Shutting down your servers makes your system more reliable. Because it forces you to follow other good practices:

  • You need to have your whole infrastructure as code. Do you want to ssh to your machine and tweak something? Fine (you shouldn’t have ssh, but fine). But do it in code because tomorrow your change is gone. Do you want to change the listening port in a load balancer? Remember to do it , in your CloudFormation/Terraform template because tomorrow it will be gone. Have you been a bad guy and you have done docker exec into a docker container? I won’t tell anyone but if you don’t generate a new container, tomorrow your change will be gone.
  • Not only that. Shutting down your servers every night implies you have to plan for failure. In particular persistent data, either in terms of snapshots or backups that work. Because if you kill your servers, there’s no time for orderly shutdowns. And you will be testing your restore processes every single day. In my company, we can afford to completely destroy the production environment and recreate it in less than hour. Yep, including automatic restores for the databases. And we test it periodically.

Cloud native

I perceive there is a third advantage, in a way related to both cost and reliability. It’s conceptual.

Cloud has two main dimensions. One is scale. And the other is failure.

In terms of scale, people think that means you can grow without limit. But we tend not to think about shrinking when we don’t need the resources.

And we tend not to think about failure. On aggregate, cloud may be more reliable than our own datacenters. But cloud is failure.

If you kill your development environment when you are not using it, you are scaling down with your use. And you are also incorporating failure tolerance in your system.

And that makes you start thinking in a different way.

I noticed it when I cringed when a colleague was interacting with a Security Group from the web console. It felt unnatural.

But the different way of thinking is pervasive.

  • You start considering dynamic autoscaling groups both up and down.
  • You start considering functional/smoke testing part of your deployment process.
  • You start chasing that small bug that only happens for the first user login in a new environment.
  • You discover the importance of warming caches.
  • You really understand why Database schemas (and migrations) are important and the trade-off in NoSQL.

Not everything is great#

If you’ve read thus far, you may be tempted to think that everything is wonderful and you’re already deciding how to move to this “environment killing” world.

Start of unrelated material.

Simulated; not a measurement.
{"formula": "SrHfO3", "space_group": "Pnma", "property": "electronic permittivity and Born charges", "method": {"name": "HSE06 perturbation theory, with the ions held, on the structure from r²SCAN", "program": "dft", "known_error": "In our tests of HSE06 on 19 crystals without moments, the electronic permittivity was typically 2% from the measured one, and at worst 35% too low."}, "notes": ["The indices and the reflectance, at normal incidence, hold well below the gap and above the vibrations, and the polarisability is by Clausius and Mossotti's relation. A single permittivity is a mean over directions, and the single index and the reflectance follow from the mean electronic permittivity. The principal indices are listed lowest first, and the birefringence is their spread.", "Tensors have x along a and y in the plane of a and b, and a Born tensor is that of the atom at its site's listed position, with a row for each direction of the field. An element's sites are numbered in the structure's order.", "The structure's stability wasn't tested in HSE06.", "The values leave out spin–orbit coupling.", "The remaining notes are on the crystal's structure and ground state.", "The gap in r²SCAN is typically 20 to 30% too narrow, by our tests.", "With spin–orbit coupling a gap in r²SCAN is usually too narrow, so it needn't be nearer the real one than the gap without."], "values": {"electronic_permittivity": 3.88, "refractive_index": 1.97, "principal_refractive_indices": [1.966, 1.967, 1.974], "birefringence": 0.008, "reflectance_below_the_gap": 0.106, "electronic_polarisability_Å3_per_formula_unit": 7.98, "electronic_permittivity_tensor": [[3.87, 0, 0], [0, 3.86, 0], [0, 0, 3.9]], "born_charges_e": [{"site": "Sr", "mean": 2.5, "tensor": [[2.47, 0, 0.11], [0, 2.46, 0], [0.11, 0, 2.55]]}, {"site": "Hf", "mean": 5.52, "tensor": [[5.49, -0.06, -0.14], [-0.1, 5.53, -0.24], [0.22, 0.35, 5.54]]}, {"site": "O1", "mean": -2.67, "tensor": [[-1.78, 0, -0.06], [0, -4.28, 0], [-0.02, 0, -1.96]]}, {"site": "O2", "mean": -2.67, "tensor": [[-3.09, 0.05, 1.22], [0.06, -1.86, 0], [1.19, 0, -3.07]]}]}, "structure": {"cell": {"a": 5.798, "b": 8.164, "c": 5.769}, "sites": [["Sr", "4c", 0.0264, 0.25, 0.4943], ["Hf", "4a", 0, 0, 0], ["O", "4c", 0.4848, 0.25, 0.5696], ["O", "8d", 0.2178, 0.5365, 0.7176]], "relaxed_in": "r²SCAN", "starting_structure": "a calculated one from the Materials Project"}, "ground_state": {"method": "r²SCAN", "program": "dft", "energy_above_hull_meV_per_atom": 0, "magnetic_order": "none"}, "notes_on_the_results": {"notes": ["The field's k-mesh was a little too coarse. So the response is corrected by two thirds of the change that r²SCAN shows from that mesh to a converged one, since HSE06's electronic permittivity changed by about that share in our tests. Uncorrected, its mean is 3.83."]}, "run_times": {"this_property": ["HSE06 single point (20 atoms, 8 k-points): 76 s on 16 vCPUs (Intel Xeon).", "HSE06 DFPT permittivity and Born charges with their ground state (20 atoms, 8 k-points): 5.9 min on 16 vCPUs (Intel Xeon).", "r²SCAN DFPT permittivity and Born charges with their ground state (20 atoms, 8 k-points): 60 s on 4 vCPUs (AMD EPYC).", "r²SCAN DFPT permittivity and Born charges with their ground state (20 atoms, 36 k-points, 144-point k-mesh for the field's response in a reduced basis): 2.8 min on 16 vCPUs (Intel Xeon).", "Together these used 2.7 vCPU-hours."]}}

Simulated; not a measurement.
{"formula": "Ag2MgSnS4", "space_group": "I-4", "property": "surface energy and band edges", "of": {"face": "(1 0 1)", "terminations": ["S, with Mg at 0.54 Å beneath it as cut", "Ag, with S at 0.67 Å beneath it as cut"]}, "method": {"name": "r²SCAN on a slab", "program": "dft"}, "notes": ["The cut breaks 8.1 Ag–S (2.55 to 2.57 Å) and 2.7 Mg–S (2.45 Å) bonds per nm², for the two new faces together.", "The slab's two sides differ, so its energy and stress are their means, and any pair of numbers is in the order of the terminations.", "The slab is bare and stoichiometric. A learned potential (PET-OMat) chose its cut.", "The values leave out spin–orbit coupling.", "The remaining notes are on the crystal's structure and ground state.", "r²SCAN puts Cu's and Ag's filled d levels too high, so such a compound's gap is typically 0.6 to 1.1 eV too narrow, and can close."], "caution": "Some of these results are doubtful; see the notes after them.", "values": {"mean_surface_energy_J_per_m2": null, "ionisation_energy_eV": null, "electron_affinity_eV": null}, "structure": {"cell": {"a": 5.84, "c": 11.214}, "sites": [["Ag", "2a", 0, 0, 0], ["Ag", "2c", 0, 0.5, 0.25], ["Mg", "2b", 0, 0, 0.5], ["Sn", "2d", 0, 0.5, 0.75], ["S", "8g", 0.2306, 0.254, 0.6254]], "relaxed_in": "r²SCAN", "starting_structure": "a calculated one from the Alexandria database", "slab": {"atoms": 32, "thickness_A": 20.7, "surface_cell": {"a": 5.84, "b": 6.96, "gamma": 114.8}}}, "ground_state": {"method": "r²SCAN", "program": "dft", "energy_above_hull_meV_per_atom": 5, "magnetic_order": "none"}, "notes_on_the_results": {"notes": ["As cut, the slab seems to have an electric field inside, from a polar cut or from charge that passes between its sides, and it wasn't relaxed. Another termination of this face needn't have one. Such a field tilts a slab's levels, and makes its energy depend on its thickness. So its figures are unreliable, and none is given as a value."], "on_the_method": {"known_error": "None applies, since it gives no value."}}, "run_times": {"this_property": ["The learned potential PET-OMat, first guess at the structure, which DFT may not use (8 atoms): 7 s on 4 vCPUs (AMD EPYC).", "The learned potential PET-OMat, screening and relaxations of candidate slabs, 4 runs (at most 128 atoms): from 73 s (1 face) to 4.6 min (14 faces) on 16 vCPUs (AMD EPYC), summing to 8.8 min.", "r²SCAN single point, 23 runs: from 14 s (32 atoms, 6 k-points, cell with vacuum) to 2.8 min (64 atoms, 40 k-points, cell with vacuum) on 16 vCPUs (AMD EPYC), summing to 22 min.", "r²SCAN single point, 7 runs: from 7 s (8 atoms, 54 k-points) to 26 s (8 atoms, 220 k-points) on 4 vCPUs (AMD EPYC), summing to 88 s.", "r²SCAN relaxation in a fixed cell, 5 runs (cell with vacuum): from 35 s (48 atoms, 4 k-points, 6 steps) to 93 s (80 atoms, 4 k-points, 9 steps) on 16 vCPUs (AMD EPYC), summing to 4.3 min.", "r²SCAN single point with band energies, 2 runs (cell with vacuum): 94 s (48 atoms, 20 k-points, bands at 20 k-points) and 2.4 min (80 atoms, 6 k-points, bands at 14 k-points) on 16 vCPUs (AMD EPYC).", "r²SCAN single point with band energies, 2 runs (8 atoms, bands at 1 k-point): 6 s (75 k-points) and 6 s (4×4×4 k-mesh) on 4 vCPUs (AMD EPYC).", "HSE06 single point (8 atoms, 75 k-points): 13 s on 16 vCPUs (AMD EPYC).", "HSE06 single point, 2 runs (cell with vacuum): 9.3 min (32 atoms, 6 k-points) and 45 min (48 atoms, 4 k-points) on 16 vCPUs.", "Together these used 25 vCPU-hours.", "These runs were for 7 cuts of its faces together."]}}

And that is great, believe me.

But you may face some challenges too.

  • You think your environments are resilient to failure but they aren’t. So in the beginning you will need to set aside some time to chase issues. And for some time your dev environments will be unusable. Factor that time in. Not only the time chasing the bugs, but also the time because of non-usable development environment.
  • From time to time, you will face random issues restoring back your servers. You may be tempted to dismiss them as a one off, fix the issue but not the underlying cause. Don’t. It will come back to bite you.
  • Some bugs only appear when the environment is running for some time. If you shutdown development and preproduction, but production runs continuously, you may face bugs in production that you haven’t seen anywhere else. There is a balance.
  • Shutting down servers needs to be a shared effort. You need to really involve everybody. When part of the team keeps their environment running at night your devops culture is no longer shared.

Final notes#

There are many people that have moved to the cloud but keep thinking in terms of datacenters. You create servers, you patch them, you even take care of them. Yes, you use Configuration Management Tools (Chef, Ansible…) to create infrastructure and to manage it. But the creation scripts are not frequently used.

Dare to kill your servers every night.



First published here